Lamborghini Gallardo LP570-4 Superleggera

  • Best for: standing your hair on end
  • What you’ll get: 2012 Gallardo LP570-4 Superleggera, 4,800 miles, £144,950


There are those who believe a Lamborghini should be a wild ride. They say the driver should feel like a matador staring a bull in the eye, knowing that one false move could spell disaster. And they say – Driving included – that the latest Huracan isn’t like that, that the bull has been tamed.

The Gallardo LP570-4 Superleggera isn’t tame. It is one of the wildest supercars ever built by the Italian car maker, a car for setting the driver’s pulse soaring off the scale, standing their hair on end and bringing out beads of sweat across their brow.

The noise of the 5.2-litre V10 engine is stupendous, a deafening bellow that cranks things up to a Spinal Tap 11. There is 562bhp to play with, but it doesn’t arrive until 8000rpm, so there’s no getting away from the noise for drivers who want to go fast.

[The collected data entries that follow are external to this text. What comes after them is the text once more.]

Relaxed point defects in Y2Ti2O7 (Fd-3m)

Each is one defect in a periodic cell, named by the atoms that it adds and removes. Nearby atoms may have rearranged, and its site needn't be the most stable one. Unless it was free, the lattice is the bulk crystal's, which may come from another functional.

O in place of one Y atom (O57Ti16Y15, charge -3), loosely relaxed in r2SCAN:
88
Lattice="0 10.0946 0 -10.0946 0 0 0 0 10.0946" pbc="T T T"
Y -5.092 5.002 0.051
Y -2.439 7.66 0.076
O -1.25 3.717 0.777
O -6.376 8.844 0.779
O -9.166 0.929 0.928
O -5.676 1.254 1.248
O -8.841 4.417 1.248
O -3.782 6.31 1.237
O -0.875 6.266 1.248
O -3.831 9.22 1.249
O -2.032 1.296 1.295
O -3.799 3.408 1.26
O -6.687 6.294 1.258
O -8.8 8.063 1.295
O -8.287 1.808 1.793
O -6.287 3.808 1.786
O -1.381 8.712 1.93
Y -0.256 2.339 2.343
Y -7.756 9.837 2.341
Ti -5.061 2.525 2.529
Ti -7.571 5.034 2.529
Y -2.552 5.047 2.533
Y -5.046 7.541 2.531
Ti -0.048 7.495 2.516
Ti -2.601 10.046 2.515
O -3.799 1.261 3.412
O -8.833 6.295 3.412
O -1.254 0.78 3.717
O -1.246 3.721 3.717
O -9.313 8.841 3.718
O -6.373 8.849 3.718
O -6.292 1.778 3.8
O -8.316 3.801 3.799
O -4.208 3.794 3.793
O -6.3 5.886 3.793
O -1.273 6.657 3.812
O -3.439 8.821 3.813
O -3.793 6.301 4.224
O -8.843 1.249 4.396
Y -5.093 0.049 5.001
Ti -7.573 2.521 5.042
Y -2.548 2.531 5.042
Y -10.046 5 4.998
Y -7.562 7.546 5.042
Ti -0.005 10.09 5.001
Ti -5.044 5.052 5.05
Ti -2.518 7.577 5.072
O -1.266 8.828 5.79
O -6.299 3.795 5.874
O -3.783 1.243 6.306
O -0.875 1.248 6.262
O -6.687 1.264 6.29
O -8.831 3.407 6.291
O -3.792 4.222 6.301
O -8.85 6.307 6.307
O -5.872 6.301 6.301
O -1.765 6.329 6.328
O -3.766 8.328 6.328
O -8.844 9.22 6.261
O -1.27 3.813 6.651
O -6.282 8.825 6.651
Y -5.04 2.539 7.539
Ti -0.057 2.517 7.498
Y -7.552 5.051 7.541
Ti -7.577 10.038 7.5
Ti -2.516 5.077 7.577
Ti -5.019 7.579 7.578
Y -2.447 0.068 7.652
Y -10.023 7.648 7.65
O -8.799 1.296 8.051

Every hairpin is an opportunity to explore the way the four-wheel-drive system sends 70% of the engine’s power to the back wheels.

And that, presumably, includes anyone who slides into the deep racing seat of the stripped-out Superleggera. It will storm from standstill to 62mph in 3.4 seconds and howl its way to 202mph. Admittedly, the e-gear automated manual transmission operates with all the subtlety of a sledgehammer dropped on a little toe, but in a way each slam of the gears adds to the adrenaline.

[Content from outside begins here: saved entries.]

Relaxed structures from a DFT study of these cases:
- the reaction Hf(NMe2)4 → Hf(NMe2)3* + NMe2* (Hf(NMe2)4 = tetrakis(dimethylamido)hafnium) at a full inhibitor layer of butanethiol (bound by BuSH → C4H9* + S* + ½ H2; 2.7 per nm²), less one molecule per cell, on bare W(110)
- tetrakis(dimethylamido)hafnium adsorbed on a full inhibitor layer of butanethiol (bound by BuSH → C4H9* + S* + ½ H2; 2.7 per nm²), less one molecule per cell, on bare W(110)
- the reaction Hf(NMe2)4 → C8H23HfN4* + H* (by C-H scission; Hf(NMe2)4 = tetrakis(dimethylamido)hafnium) at a full inhibitor layer of butanethiol (bound by BuSH → C4H9* + S* + ½ H2; 2.7 per nm²), less one molecule per cell, on bare W(110)
- the reaction Hf(NMe2)4 → Hf(NMe2)3* + NMe2* (Hf(NMe2)4 = tetrakis(dimethylamido)hafnium) at a full inhibitor layer of butanethiol (bound by BuSH → C4H9* + S* + ½ H2; 2.7 per nm²) on bare W(110)
- the reaction [S]* + Hf(NMe2)4 → NMe2* + [S]Hf(NMe2)3 (Hf(NMe2)4 = tetrakis(dimethylamido)hafnium) at a full inhibitor layer of butanethiol (bound by BuSH → C4H9* + S* + ½ H2; 2.7 per nm²), less one molecule per cell, on bare W(110)
- the reaction Hf(NMe2)4 → C8H23HfN4* + H* (by C-H scission; Hf(NMe2)4 = tetrakis(dimethylamido)hafnium) at a full inhibitor layer of butanethiol (bound by BuSH → C4H9* + S* + ½ H2; 2.7 per nm²) on bare W(110)
- tetrakis(dimethylamido)hafnium adsorbed on a full inhibitor layer of butanethiol (bound by BuSH → C4H9* + S* + ½ H2; 2.7 per nm²) on bare W(110)
- the reaction [S]* + Hf(NMe2)4 → NMe2* + [S]Hf(NMe2)3* (Hf(NMe2)4 = tetrakis(dimethylamido)hafnium) at a full inhibitor layer of butanethiol (bound by BuSH → C4H9* + S* + ½ H2; 2.7 per nm²) on bare W(110)

They can include metastable forms and reference structures, such as a clean host or a free molecule. Learned potentials proposed many of the starting structures, and made any amorphous part.

A slab (C20H51HfN4S3W84), relaxed in r2SCAN+rVV10 with the first 42 atoms held:
163
Lattice="12.9382 0 0 -5.9863 11.47 0 0 0 27.5" pbc="T T F"
W 3.862 0.273 6
W 11.586 0.819 6
W 6.373 1.365 6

Driving the Superleggera is always an event. Every hairpin is an opportunity to explore the way the four-wheel-drive system sends 70% of the engine’s power to the back wheels. It’s so much more thrilling than the new Huracan.

So much cheaper, too. By the time you’ve ordered a Huracan with a few choice extras and matt paint, it’s a £200,000 car. The rare, collectable Superleggera looks a good investment by comparison.